Now we know in theory how a malicious user thinks. We also have some idea about who may be at risk. The remainder of this article will focus on security issues and measures that can be implemented by web site developers in protecting an organization's assets. This is important because the web site administrators cannot easily enforce the client-side security measures. What follows is a list and description of security-related exposures.

Cookie Poisoning

A cookie is a small piece of data which is sent from a web server to a web browser when that browser visits the server's site. The cookie is stored on the user's machine, but it is not an executable program and cannot do anything to that machine. However, cookies may allow a malicious user to hijack web sessions and view, modify or otherwise exploit the information related to another user's session. A hacker may obtain the cookie by various means, including physical access or network sniffing, as well as guessing the cookie's contents. Next, the hacker can try to impersonate the user by hijacking the user's sessions. This is an especially serious issue with shared workstations, cyber cafés and public kiosk environments.

Sometimes cookies are used to store information such as user host name, password, account ID, session ID and other user profile information. Cookies are often used to maintain session information between the user and his shopping cart. Two types of cookies exist:

  • Persistent cookies have an expiration date and are stored on a user's hard disk until that date. A persistent cookie can be used to track a user's browsing habits by identifying her whenever she returns to a site.
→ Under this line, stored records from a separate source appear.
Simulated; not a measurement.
{"formula": "Fe8SiO12", "space_group": "P2_1/m", "property": "Bader charges", "method": {"name": "r²SCAN+U (U = 2.5 eV on Fe), with Bader's analysis of the density", "program": "our DFT code", "known_error": "In our tests on over 100 crystals, our DFT code's and VASP's mean charges of an element differed by 0.01 e in the median, and by about 0.3 e at most, in perchlorates, where our DFT code's match a calculation with all the electrons."}, "notes": ["Sites are numbered by element in the order of the structure's list, and are given only where an element's atoms differ by 0.05 e or more.", "A Bader charge is not an oxidation state: in a salt it's usually smaller, and in an alloy it also counts how the atoms share the space.", "Our own script averages the atoms' charges, and gives any maximum of the density on a bond between two like atoms of a non-metal or metalloid to those atoms.", "The remaining notes are on the crystal's structure and ground state.", "In our tests on oxides, the gap in r²SCAN with a U missed measured ones by 0.5 eV on average, and was about as often too wide as too narrow.", "r²SCAN+U can choose the wrong magnetic order, or give one to a crystal that really has none."], "structure": {"cell": {"a": 8.355, "b": 5.915, "c": 8.999, "beta": 90.26}, "sites": [["Fe", "2a", 0, 0, 0], ["Fe", "2e", 0.1371, 0.25, 0.6783], ["Fe", "2e", 0.3817, 0.25, 0.9898], ["Fe", "2e", 0.7523, 0.25, 0.8363], ["Fe", "2e", 0.7545, 0.25, 0.1625], ["Fe", "2e", 0.7832, 0.25, 0.4985], ["Fe", "4f", 0.4949, 0.0166, 0.3352], ["Si", "2e", 0.1314, 0.25, 0.3295], ["O", "2e", 0.0074, 0.25, 0.1863], ["O", "2e", 0.0273, 0.25, 0.4852], ["O", "2e", 0.5081, 0.25, 0.1667], ["O", "2e", 0.5124, 0.25, 0.8187], ["O", "2e", 0.5291, 0.25, 0.5077], ["O", "2e", 0.9962, 0.25, 0.8406], ["O", "4f", 0.2444, 0.0226, 0.3314], ["O", "4f", 0.2487, 0.5068, 0.9891], ["O", "4f", 0.2618, 0.5119, 0.6744]], "relaxed_in": "r²SCAN+U (U = 2.5 eV on Fe)", "starting_structure": "a calculated one from the Materials Project"}, "values": {"mean_charges_e": {"Fe": 1.68, "Si": 3.3, "O": -1.39}, "charges_of_unlike_sites_e": {"Fe1": 1.5, "Fe2": 1.82, "Fe3": 1.81, "Fe4": 1.49, "Fe5": 1.88, "Fe6": 1.5, "Fe7": 1.71, "O1": -1.56, "O2": -1.53, "O3": -1.29, "O4": -1.31, "O5": -1.37, "O6": -1.33, "O7": -1.57, "O8": -1.3, "O9": -1.29}, "mean_basin_volumes_Å3": {"Fe": 8.7, "Si": 2.9, "O": 12.5}}, "ground_state": {"method": "r²SCAN+U", "program": "our DFT code", "energy_above_hull_meV_per_atom": 8, "magnetic_order": "antiferromagnetic"}, "run_times": {"this_property": ["Our DFT code, r²SCAN+U single point with Bader charges (84 atoms, 60 k-points, spin-polarised): 19 min on 16 vCPUs (Intel Xeon)."]}}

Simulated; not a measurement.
{"formula": "Ca2Pd4Bi3", "space_group": "Cmce", "property": "plasma frequency and Fermi velocity", "method": {"name": "r²SCAN", "program": "The DFT code and BoltzTraP2 26.3.1", "known_error": "In our tests on 28 metals, its plasma frequencies missed the measured ones by 13% in the median and were mostly too high, most of all in the magnets Fe and FeSn, at 1.7 and 2.6 times the measured."}, "notes": ["BoltzTraP2 interpolated the bands from 1620 irreducible k-points. The sums over the Fermi surface are at 300 K, without spin–orbit coupling. The plasma frequency is Drude's, unscreened. All electrons are taken to have one mean free path λ, which isn't calculated. Correlations that make electrons heavier are left out."], "values": {"plasma_frequency_eV": 3.19, "rms_fermi_velocity_1e5_m_per_s": 5.24, "resistivity_times_mean_free_path_1e-16_ohm_m2": 27.4, "lowest_plasma_frequency_eV": 3.18, "highest_plasma_frequency_eV": 3.21, "resistivity_times_mean_free_path_along_best_axis_1e-16_ohm_m2": 25.7, "resistivity_times_mean_free_path_along_worst_axis_1e-16_ohm_m2": 29.0}, "structure": {"cell": {"a": 6.391, "b": 17.136, "c": 7.444}, "sites": [["Ca", "8f", 0, 0.0986, 0.4093], ["Pd", "8e", 0.25, 0.4244, 0.25], ["Pd", "8f", 0, 0.1627, 0.0136], ["Bi", "4a", 0, 0, 0], ["Bi", "8e", 0.25, 0.2574, 0.25]], "relaxed_in": "r²SCAN", "starting_structure": "a calculated one from the Alexandria database"}, "ground_state": {"method": "r²SCAN", "program": "dft", "energy_above_hull_meV_per_atom": 48, "magnetic_order": "none"}, "notes_on_the_results": {"notes": ["The plasma frequency is 3.21 eV along c, 3.19 along a and 3.18 along b, with a root mean square of 3.19. On their own k-mesh, these sums have 0.32 states per eV and atom at the Fermi level.", "The resistivity times λ is 25.7 × 10⁻¹⁶ Ω m² along c, 27.8 along b and 29.0 along a, with a harmonic mean of 27.4."]}, "run_times": {"this_property": ["r²SCAN single point with band energies, 11 runs (18 atoms, 120 k-points): from 33 s (bands at 42 k-points) to 2.1 min (bands at 540 k-points) on 16 vCPUs (Intel Xeon), summing to 15 min.", "BoltzTraP2, band interpolation and Boltzmann transport, 5 runs (18 atoms): from 3 s (6 bands, 42 irreducible k-points) to 21 s (8 bands, 1,620 irreducible k-points) on 4 vCPUs, summing to 41 s.", "Together these used 4.0 vCPU-hours."]}}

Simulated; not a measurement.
{"formula": "MoO(PO4)", "space_group": "P4/n", "property": "band gap", "method": {"name": "HSE06, without phonons or spin–orbit coupling", "program": "dft", "known_error": "In our one test on a magnet of a 4d or 5d metal HSE06's gap was about 2 eV wider than the measured one, and in 44 magnetic insulators of 3d metals it missed by 0.7 eV on average."}, "notes": ["The least direct gap is taken within one spin.", "HSE06's band edges were sought on its k-mesh, at points where the ground state's bands lie at or near their edges, and where its own levels pointed to a narrower gap. So a place that symmetry doesn't fix is usually taken from those bands, and is only rough.", "Excitations within a partly filled d shell can absorb light far below this gap.", "An atomic sphere holds only a third to three quarters of a 4d or 5d ion's spin.", "Coordinates of k are in the reciprocal axes of the conventional cell.", "The remaining notes are on the crystal's structure and ground state.", "r²SCAN+U+rVV10 can choose the wrong magnetic order, or give one to a crystal that really has none.", "A U can give moments to a compound with one d electron that really has none, as it does the metal SrVO₃, and VO₂, whose ions really pair."], "caution": "Some of these results are doubtful; see the notes after them.", "structure": {"origin_choice": 2, "cell": {"a": 6.181, "c": 4.16}, "sites": [["Mo", "2c", 0.25, 0.25, 0.3081], ["P", "2a", 0.25, 0.75, 0], ["O", "2c", 0.25, 0.25, 0.713], ["O", "8g", 0.0578, 0.6863, 0.7879]], "relaxed_in": "r²SCAN+U+rVV10 (U = 2.7 eV on Mo)", "starting_structure": "a calculated one from the Materials Project"}, "values": {"band_gap_eV": 2.59, "gap_type": "indirect", "valence_top_at": "near k = (0.17, 0.17, 0.5)", "conduction_bottom_at": "M", "least_direct_gap_eV": 2.76, "least_direct_gap_at": "near k = (0.43, 0.06, 0)", "sizes_of_the_largest_moments_within_atomic_spheres_μB": {"Mo": 0.42}}, "ground_state": {"method": "r²SCAN+U+rVV10", "program": "dft", "energy_above_hull_meV_per_atom": 0, "band_gap_eV": 2.05, "magnetic_order": "ferromagnetic", "kind_of_order_is_decided_in_this_method": false}, "notes_on_the_results": {"notes": ["Both edges belong to the majority spin.", "HSE06 can hold up moments and open a false gap in a compound of a 4d or 5d metal that is really a metal, as many ruthenates and molybdates are.", "The remaining notes are on the crystal's structure and ground state.", "One compound that might be among its lowest competing phases, Mo₂O(PO₄)(P₂O₇) (from the Materials Project, space group Pbcm, with 68 atoms in its primitive cell), went uncalculated, so the energy above the hull may be too low.", "The magnetic order is undecided, since the lowest states are too close to rank with confidence.", "The gap depends on the order: in r²SCAN+U+rVV10 and on the same k-points, another state, with opposed spins and no net moment, has a gap that is 0.25 eV wider.", "The gap in r²SCAN+U+rVV10 may be too narrow, but a U on Mo or W can also open a gap in a crystal that is really a metal."]}, "run_times": {"this_property": ["HSE06 single point with band energies (14 atoms, 54 k-points, bands at 4 k-points, spin-polarised): 57 s on 16 vCPUs (AMD EPYC)."]}}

  • Non-persistent cookies are stored in the web browser's memory. They last only until the browser is closed and are then destroyed.

If a user is able to capture the cookies by sniffing on the network, or by any other means, he may be able to gain unauthorized access to personal information, including credit card number, passwords, user ID and mailing address.

The security measures you can take are:

  • Use non-persistent cookies instead of persistent cookies.

  • If you must use persistent cookies, then specify a short duration for the cookie's life. The longer the time until cookie expiration, the larger the risk.

  • Avoid application features that use persistent cookies to store privacy-related information. Example: “Please check to remember user name and password.”

  • Use the secure tag, so that the cookie is sent only if a secure channel (https) is being used.

  • Encrypt the information in the cookies. Some web sites split one cookie into many cookies that are further encrypted.

Form Manipulation

Very simply, form manipulation involves saving a web site's form and editing it off-line. Many times, this involves adding more entries to pull-down lists or increasing the size of text fields. The intent is usually to cause a buffer overflow on the server. In the past, client-side form validation has been used to offload the performance load from the server. While client-side validation is a good technique from a performance point of view, it is not the preferred solution from a security point of view. Poorly designed web applications may contain hidden fields that contain user IDs, account IDs or other key fields that define user sessions. Again, all this information can be manipulated off-line to gain access to another user's session.

Form manipulation is a simple technique and requires only a knowledge of HTML. Experienced programmers may be able to alter and submit forms by guessing the server-side code used to process the forms.

The following measures should be implemented to improve the security of an application against form manipulation:

  • Perform referrer checks on the server side. This will ensure that a given form was reached from the page that contains the hyperlink providing access to the form.

  • Do not rely on the form field-length checks or JavaScript to ensure form input integrity. Perform form input-length checks on the server as well.

  • Process and validate the form input field values entered by the user for range, expected input (e.g., numeric vs. alphabets), strange characters and any other associations specific to the user.

  • Do not store critical user information in hidden fields in the form.